Upon the Corporation's receipt of any Default Notice hereunder, the Corporation
shall immediately (and in any event within one business day following such
receipt) deliver a written notice (a "DEFAULT ANNOUNCEMENT") to all Holders of
the Notes stating the date upon which the Corporation received such Default
Notice and the amount of the Notes covered thereby. Following the delivery of a
Default Announcement hereunder, at any time and from time to time, each Holder
of the Notes may request (either orally or in writing) information from the
Corporation with respect to the instant default (including, but not limited to,
the aggregate principal amount outstanding of Notes covered by Default Notices
received by the Corporation) and the Corporation shall furnish (either orally or
in writing) as soon as practicable such requested information to such requesting
Holder.

        B. Definition of Default Amount. The "DEFAULT AMOUNT" with respect to a
Note means an amount equal to the aggregate principal amount outstanding of the
Notes being paid plus all accrued and unpaid interest thereon through the
payment date.

■ THE TASK
According to the text on default notices, within what period after receiving a Default Notice must the Corporation, at the latest, deliver a Default Announcement to all Holders of the Notes?

■ RECORD EXCERPTS
pyrochlore Sm2Zr2O7: calculated and measured properties

Bulk modulus
- calculated, DFT-r2SCAN: 178 GPa
- measured: 173 GPa (ultrasonic pulse-echo)

Poisson's ratio
- calculated, DFT-r2SCAN: 0.27
- measured: 0.278 (ultrasonic pulse-echo)
- measured: 0.277 (powder)

Debye temperature
- calculated, DFT-r2SCAN: 530 K
- measured: 513.3 K (from elastic constants, ultrasonic pulse-echo)

Density
- calculated, DFT-HSE06: 6.64 g/cm³
- calculated, r²SCANh: 6.63 g/cm³
- calculated, DFT-r2SCAN: 6.6 g/cm³
- measured: 6490 kg/m³, or 6.49 g/cm³

Young's modulus
- calculated, DFT-r2SCAN: 245 GPa
- measured: 220.1 GPa (polycrystal, 100% dense, pulse-echo)

Formation energy
- calculated, r²SCANh: -3.813 eV/atom
- calculated, DFT-r2SCAN: -3.775 eV/atom
- calculated, DFT-HSE06: -3.622 eV/atom
- measured: -973 kcal/mol, or -3.84 eV/atom (formation enthalpy, 298 K)
- measured: -4130 kJ/mol, or -3.8917 eV/atom (formation enthalpy, 298 K)

Static dielectric constant
- calculated, DFT-r2SCAN: 35.8
- calculated, r²SCANh: 33.4
- measured: 20.5 (ceramic)

Shear modulus
- calculated, DFT-r2SCAN: 96 GPa
- measured: 90 GPa (powder)
- measured: 91 GPa (ultrasonic pulse-echo)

■ WRITTEN SOLUTION
Within one business day following receipt of the Default Notice.